Inner Confliction
I recently started, slowly, 'coming out' as gender fluid.
Some of my close friends and husband, some random people at work and acquaintances i felt would be accepting/ understanding.\
Started updating my wardrobe and finding ways to battle the dysphoria when I'm in a situation I'm unable/uncomfortable presenting honestly on "boy days" (such as at work or situations where I have to be "kiddo's Mom".
Today was a "boy day".
Hubby, kiddo and I went shopping. I had on a great neutral outfit and was feeling awesome. And handsome Got some great neutral and "boy day" clothes. Had dinner and scowled when the waitress very obviously put the candies down in front of me and the bill in front of him . And chuckled when the hubby passed it right over (because I always pay) .
Then, walking home a pick-up truck full of teenage boys drove by and yelled out the window at us.
I'm not 100% sure what they yelled, they were driving pretty fast.
But I'm pretty sure it was something along the lines of "F*ck*ng Fairies" or "F*ck*ng F*gg*ts" .
And the inner conflict began.....
Part of my was all "who gives a sh*t what they think!

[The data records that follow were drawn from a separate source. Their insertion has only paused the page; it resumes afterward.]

DFT results

monoclinic HfO2 (P21/c), Ti on Hf's site, charge +1, spin 1/2, about C1 symmetry | r2SCAN on HSE06 geometries | spin population summed over all Hf atoms: -0.04 electrons | spin population summed over all O atoms: 1.07 electrons | spin population summed over all Ti atoms: -0.03 electrons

DFT results

Task: estimate the PBEsol result for monoclinic GeSn6C (Pm).
Answer: ΔE_f 0.39 eV/atom

Q: What does PET-OMat-S (machine-learned potential) give for rhombohedral Al4Cr3C6 (R-3m)?
A: The ΔE_f is 0.14 eV/atom.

First-principles data

Task: estimate the r2SCAN meta-GGA result for monoclinic calcium pyroantimonate (space group P21).
Answer: mean electron effective mass 0.56 electron masses

Task: estimate the r2SCAN meta-GGA result for orthorhombic Ba1 Ge1 Na2 S1 Se3 (space group Cmc21).
Answer: mean electron effective mass 0.50 electron masses

Task: estimate the DFT (PBEsol) result for tetragonal Cs1 Nb1 O4 Rb2 (space group I-42m) (remark: without LO-TO splitting).
Answer: highest zone-center phonon frequency 783 cm⁻¹

Q: What does HSE06 hybrid DFT give for orthorhombic Ag2 Bi1 In4 S4 Sb1 (space group C222)?
A: The volume is 28.5 Å³ per atom.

F*ck 'em"
Part of me was all "what kind of low lives think it's okay to yell things like that out the window at people? For christ sake give it up!"

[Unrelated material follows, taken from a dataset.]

{"compound": "CsBaI3", "space_group": "Pm-3m", "method": "SevenNet-0+D3(BJ) (machine-learned potential)", "bulk modulus K [GPa]": 29}
{"compound": "NiVTe4", "space_group": "P2_1/m", "system": "uniaxially strained by -2.4% along [010]", "method": "MACE-MPA-0 (machine-learned potential)", "total energy per atom referenced to zero strain [meV atom⁻¹]": 1.471, "tension-positive uniaxial stress [GPa]": -0.757}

With DD-r²SCANH, we obtain for beta-V₂Mg₂O₇ (-3% biaxial (010) strain at constant perpendicular cell length) a computed E_gap of 5.34 eV.

Calculations on HgAlSCl in P3m1 with DD-RSH-CAM yield a computed E_gap of 2.38 eV.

Part of me wished I had moved quick enough to flash my (usually very obvious) t*ts their way to teach them about judging someone based on appearance.
But another part of me was just a little excited that walking down the street with my hubby and son a group of strangers was so convinced I was a guy they felt confident to assume we were a homosexual couple.
Those guys are till ass holes though.